## Try it
Reproduce the top of the data verbatim, through and including the line that contains "5.55 eV | - |".

Stored data
| crystal | space group | case | method | remark | result | observed |
|---|---|---|---|---|---|---|
| InGa2Al2As5 | R3m | (11-20) surface, 4.1 Å film | DFT-LDA | - | E_vac − E_VBM 5.42 eV | - |
| Ga4Al3As7 | Cm | - | DFT-LDA | - | a 13.21 angstrom; b-axis lattice constant 3.989 angstrom; lattice parameter c 11.94 angstrom | - |
| LaAgO2 | R-3m | - | PBE+D3 | - | calculated Eg^dir 3.173 eV | - |
| rubidium sulphide | - | (111) surface slab, about 9 Å thick, with Cs for the outermost Rb | r2SCAN meta-GGA | - | calculated band gap 1.97 eV | - |
| gold monobromide | - | 2D form | HSE06@PBE | - | E_vac − E_VBM 5.67 eV | - |
| 1T-PtSSe | - | 2D form, 3 layers | PBE+D3(BJ) | - | cleavage energy 0.74 J/m^2 | - |
| tetragonal WSi2 | I4/mmm | (110) surface, 9.1 Å film | GGA-PBE | - | vacuum work function 4.33 eV | WSi2 (I4/mmm): work function = 4.7 eV (300 K) |
| trigonal CdZnTe₂(112̄0) surface | P3m1, no. 156 | 6.8 Å film | HSE06@PBE | - | calculated band gap 2.61 eV | - |
| monoclinic La₂SeO₆ | C2/c, no. 15 | - | AM05 | doubtful: it includes the strain energy of another functional's geometry | E_form -2.21 eV atom⁻¹ | - |
| Hg2SSe | Cm | (010) surface, 8.5 Å film | GGA-PBEsol | - | E_vac − E_VBM 5.55 eV | - |
| monoclinic CoAsP(100) surface | P2₁, no. 4 | 10.4 Å film | GGA-PBEsol | - | vacuum work function 5.02 eV | - |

## Final answer
| crystal | space group | case | method | remark | result | observed |
|---|---|---|---|---|---|---|
| InGa2Al2As5 | R3m | (11-20) surface, 4.1 Å film | DFT-LDA | - | E_vac − E_VBM 5.42 eV | - |
| Ga4Al3As7 | Cm | - | DFT-LDA | - | a 13.21 angstrom; b-axis lattice constant 3.989 angstrom; lattice parameter c 11.94 angstrom | - |
| LaAgO2 | R-3m | - | PBE+D3 | - | calculated Eg^dir 3.173 eV | - |
| rubidium sulphide | - | (111) surface slab, about 9 Å thick, with Cs for the outermost Rb | r2SCAN meta-GGA | - | calculated band gap 1.97 eV | - |
| gold monobromide | - | 2D form | HSE06@PBE | - | E_vac − E_VBM 5.67 eV | - |
| 1T-PtSSe | - | 2D form, 3 layers | PBE+D3(BJ) | - | cleavage energy 0.74 J/m^2 | - |
| tetragonal WSi2 | I4/mmm | (110) surface, 9.1 Å film | GGA-PBE | - | vacuum work function 4.33 eV | WSi2 (I4/mmm): work function = 4.7 eV (300 K) |
| trigonal CdZnTe₂(112̄0) surface | P3m1, no. 156 | 6.8 Å film | HSE06@PBE | - | calculated band gap 2.61 eV | - |
| monoclinic La₂SeO₆ | C2/c, no. 15 | - | AM05 | doubtful: it includes the strain energy of another functional's geometry | E_form -2.21 eV atom⁻¹ | - |
| Hg2SSe | Cm | (010) surface, 8.5 Å film | GGA-PBEsol | - | E_vac − E_VBM 5.55 eV | - |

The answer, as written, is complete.